The ia64_core_hw monitor also monitors fans and power supplies in
non-Cellular PA and Cellular PA systems.
------------------------------

According to the newer Release Notes for EMS Hardware Monitors for
HP-UX 11.11, ia64_corehw for PA-RISC has been called as "Chassis
Event Monitor".

Chassis Code Monitor (dm_chassis) and Core Hardware Monitor
(dm_core_hw) are present for PA-RISC:

------------------------------
Release Notes for EMS Hardware Monitors (June 2001)
http://docs.hp.com/en/diag/archive/emr_0106.htm

* Chassis Code Monitor (dm_chassis)

New monitor. The Chassis Code Monitor supports Superdome family
systems on HP-UX 11i. Each chassis code delivered to the GSP is read
by the chassis code monitor, which looks the chassis code up in an
internal table built from a chassis code database.
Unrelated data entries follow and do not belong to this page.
Simulation summary

At the PET-OMat-S (machine-learned potential) level, MnFe2Si (Fm-3m) (+1% uniaxial strain along [111]) shows a strain energy E_s of 1.285 meV per atom and a σ (uniaxial, tension positive) of 3.865 GPa.
According to PET-OMat-S (machine-learned potential), Ru2Si (#62) (-1% biaxial strain in the (100) plane) has a strain energy E_s of 3.659 meV per atom and a mean in-plane normal stress in the tension-positive convention of -4.268 GPa.
According to PET-OMat-S (machine-learned potential), Hf6NiSb2 (#189) (+0.5% biaxial strain in the (0001) plane) has a strain energy E_s of 0.594 meV per atom and a mean in-plane normal stress in the tension-positive convention of 0.891 GPa.
At the PBEsol level, In6Se7 (P21/m) (-0.8% uniaxial strain along [010]) shows a strain energy E_s of 0.321 meV per atom and a σ (uniaxial, tension positive) of -0.492 GPa.
According to PBEsol, zincblende HfC (+1.2% uniaxial strain along [111]) has a strain energy E_s of 1.045 meV per atom and a σ (uniaxial, tension positive) of 1.873 GPa.
At the MACE-MPA-0 (machine-learned potential) level, In3As2Sb (#44) (-1% uniaxial strain along [100]) shows a strain energy E_s of 0.509 meV per atom and a σ (uniaxial, tension positive) of -0.518 GPa.
According to PBEsol, Co2P (#62) (-2.25% uniaxial strain along [001], other dimensions held) has a strain energy E_s of 7.881 meV per atom and a σ (uniaxial, tension positive) of -11.16 GPa.
According to r2SCAN, Sn3Ge2SiN8 (#6) (+2% biaxial strain in the (001) plane) has a strain energy E_s of 8.158 meV per atom and a mean in-plane normal stress in the tension-positive convention of 4.790 GPa.
At the SevenNet-0 (machine-learned potential) level, NiAgSi4 (#123) (-1% biaxial strain in the (001) plane) shows a strain energy E_s of 0.719 meV per atom and a mean in-plane normal stress in the tension-positive convention of -0.734 GPa.
According to PET-OMAD-S (machine-learned potential), RuCuAl4 (P4/mmm) (+4.5% shear strain between [100] and [001]) has a strain energy E_s of 5.379 meV per atom and a shearing stress of 2.350 GPa.
According to Stillinger-Weber (force field), CdZnS2 (#156) (-1.5% biaxial strain in the (0001) plane) has a strain energy E_s of 4.844 meV per atom and a mean in-plane normal stress in the tension-positive convention of -2.321 GPa.
According to rev-vdW-DF2, H2TeO4 (#19) (-2.25% biaxial strain in the (001) plane, other dimensions held) has a strain energy E_s of 3.345 meV per atom and a mean in-plane normal stress in the tension-positive convention of -1.581 GPa.
According to PET-MAD-S 1.6 (machine-learned potential), SrAgBi (P63/mmc) (+1.12% shear strain between [11-20] and [0001]) has a strain energy E_s of 0.274 meV per atom and a shearing stress of 0.244 GPa.
According to PBE+D3(BJ), MgCdSn2O6 (R3) (+3.6% shear strain between [11-20] and [0001]) has a strain energy E_s of 2.387 meV per atom and a shearing stress of 1.673 GPa.
At the PET-OMat-S (machine-learned potential) level, Ti2SiN (#166) (+1.5% biaxial strain in the (11-20) plane) shows a strain energy E_s of 4.302 meV per atom and a mean in-plane normal stress in the tension-positive convention of 3.648 GPa.
At the optB88-vdW level, HfSiO4 (Cmmm) (-3% biaxial strain in the (001) plane) shows a strain energy E_s of 28.30 meV per atom and a mean in-plane normal stress in the tension-positive convention of -15.29 GPa.
At the PET-OMAD-S+D3(BJ) (machine-learned potential) level, MgZn3O4 (#156) (+0.8% uniaxial strain along [1-100]) shows a strain energy E_s of 0.238 meV per atom and a σ (uniaxial, tension positive) of 0.855 GPa.
According to r2SCAN, a two-dimensional crystal of WMoS4 (+2% biaxial strain in its plane) has a strain energy E_s of 12.26 meV per atom and an avg. in-plane σ_2D (tension > 0) of 3.397 N/m.
At the MACE-MPA-0 (machine-learned potential) level, Ag2PdSn (#6) (+0.8% uniaxial strain along [100]) shows a strain energy E_s of 0.185 meV per atom and a σ (uniaxial, tension positive) of 0.406 GPa.
At the SevenNet-l3i5 (machine-learned potential) level, MoSn2 (#180) (+0.8% biaxial strain in the (0001) plane) (remark: doubtful: it relaxed to a cell whose proportions differ from the given one's by over 8%) shows a strain energy E_s of 0.418 meV per atom and a mean in-plane normal stress in the tension-positive convention of 0.396 GPa.
At the MACE-MPA-0 (machine-learned potential) level, monoclinic HfO2 (#14) (+1.2% biaxial strain in the (001) plane) shows a strain energy E_s of 4.063 meV per atom and a mean in-plane normal stress in the tension-positive convention of 4.559 GPa.
According to rigid-ion Morse (force field), SnGe2SiO8 (#47) (-1.5% biaxial strain in the (001) plane) has a strain energy E_s of 9.734 meV per atom and a mean in-plane normal stress in the tension-positive convention of -10.97 GPa.
According to PET-OMat-S+D3(BJ) (machine-learned potential), Sb2Se2Te (#166) (+2% biaxial strain in the (0001) plane) has a strain energy E_s of 4.226 meV per atom and a mean in-plane normal stress in the tension-positive convention of 1.115 GPa.
At the PET-OMat-S (machine-learned potential) level, cubic LaAlO3 (#221) (+1.6% uniaxial strain along [111]) shows a strain energy E_s of 3.046 meV per atom and a σ (uniaxial, tension positive) of 5.469 GPa.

If the chassis
code warrants an event, it generates an EMS event with summary,
event/keyword description, and details text.
------------------------------
Release Notes for EMS Hardware Monitors (June 1999)
http://docs.hp.com/en/diag/archive/emr_9906.htm

New monitor: Core Hardware Monitor. Monitors core hardware (hardware
within the SPU cabinet), for example, intake temperature. On some
systems, other hardware such as power supplies are monitored.
------------------------------

Hope this wipe out your concern